#### What you are asked to do
Using the talk page on document image classification and retrieval, answer these in full sentences.
(a) Which classifier is used to compute structural similarity, and what is it trained with?
(b) From which university did David Doermann receive his B.Sc. degree, and in what year?
(c) In which city was the 2013 International Conference on Document Analysis and Recognition held?

Document Image Classification and Retrieval

Document Image Classification and Retrieval

Traditional approaches to document retrieval focus on conversion to electronic text followed by indexing of the text content.  Recently some work in the community has focused on indexing document image content directly.  In this talk, we will overview work at Maryland on Classification and Indexing that scales to millions of documents.  First we present a learning based approach for computing structural similarities among document images for unsupervised exploration in large document collections. The approach is based on multiple levels of content and structure. At a local level, a bag-of-visual words based on SURF features provides an effective way of computing content similarity. The document is then recursively partitioned and a histogram of codewords is computed for each partition. Structural similarity is computed using a random forest classifier trained with these histogram features. We experiment with three diverse datasets of document images varying in size, degree of structural similarity, and types of document images. Second, we present a scalable algorithm for segmentation free content retrieval in document images. The contributions of this paper include the use of the SURF feature for image passage retrieval, a novel indexing algorithm for efficient retrieval of SURF features and a method to filter results using the orientation of local features and geometric constraints. Results demonstrate that logo, signature block and stamp retrieval can be performed with high accurately and efficiently scaled to a large datasets.

Bio: Dr. David Doermann is a senior research scientist in UMIACS.  He received a B.Sc. degree in Computer Science and Mathematics from Bloomsburg University in 1987, and a M.Sc. degree in 1989 in the Department of Computer Science at the University of Maryland, College Park. He continued his studies in the Computer Vision Laboratory, where he earned a Ph.D. 1993. Since 1993, he has served as co-director of the Laboratory for Language and Media Processing in the University of Maryland's Institute for Advanced Computer Studies and as an adjunct member of the graduate faculty.

His team of researchers focuses on topics related to document image analysis and multimedia information processing. Recent intelligent document image analysis projects include page decomposition, structural analysis and classification, page segmentation, logo recognition, document image compression, duplicate document image detection, image based retrieval, character recognition, generation of synthetic OCR data, and signature verification. In video processing, projects have centered on the segmentation of compressed domain video sequences, structural representation and classification of video, detection of reformatted video sequences and the performance evaluation of automated video analysis algorithms.

In 2002 he received an Honorary Doctorate of Technology Sciences from the University of Oulu for his contributions to digital media processing and document analysis research. He is a founding co-editor of the International Journal on Document Analysis and Recognition, has the General Chair or Co-Chair of over a half dozen international conferences and workshops and was the General Chair of the International Conference on Document Analysis and Recognition (ICDAR)  held in Washington DC in 2013.  He has over 30 journal publications and over 160 refereed conference papers.

He is a fellow of the IEEE and IAPR and is currently a program manager at DARPA in the Information Innovation Office (I2O)

#### Records
Sr2SnSe3 (P-3m1) was studied in DFT (LDA), where its mh* (harmonic average over directions) equals 0.398 mₑ.
Within DFT-r2SCAN, BaCuAgSnS3Se (P1) (remark: doubtful: the cell and its end members may not have kept one structure) is found to have an alloy formation enthalpy from the P1 parent compounds BaAg2SnS3Se and BaCu2SnS3Se of 4.419 meV/atom.
cubic Rh3Pt (Pm-3m, No. 221) was studied in DFT-r2SCAN, where its formation energy equals -0.02 eV per atom.
Pb2Sn2SeS2Te (Cm) was studied in HISS (remark: doubtful), where its conduction-band effective mass equals 0.17 mₑ.
Within PET-MAD-S 1.6 (machine-learned potential), hexagonal BaCuIn (P-6m2, No. 187) is found to have a bulk modulus K of 37 GPa.
Ba2CaWO6 (C2/m) was studied in DFT-PBEsol, where its static dielectric constant κ equals 27.9.
Within DFT (LDA), Sc4PSb3 (Cmmm) is found to have a V/N of 22.0 Å3/atom.
Within DFT-PBEsol, triclinic CsYIn2I4Br2 (P1, No. 1) (+2% [001] uniaxial strain, lateral dimensions fixed) is found to have a total energy per atom referenced to zero strain of 0.717 meV/atom and a σ (uniaxial, tension positive) of 0.262 GPa.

#### Result
(a) Structural similarity is computed using a random forest classifier, which is trained with the histogram features.
(b) He received his B.Sc. degree from Bloomsburg University in 1987.
(c) The conference was held in Washington DC.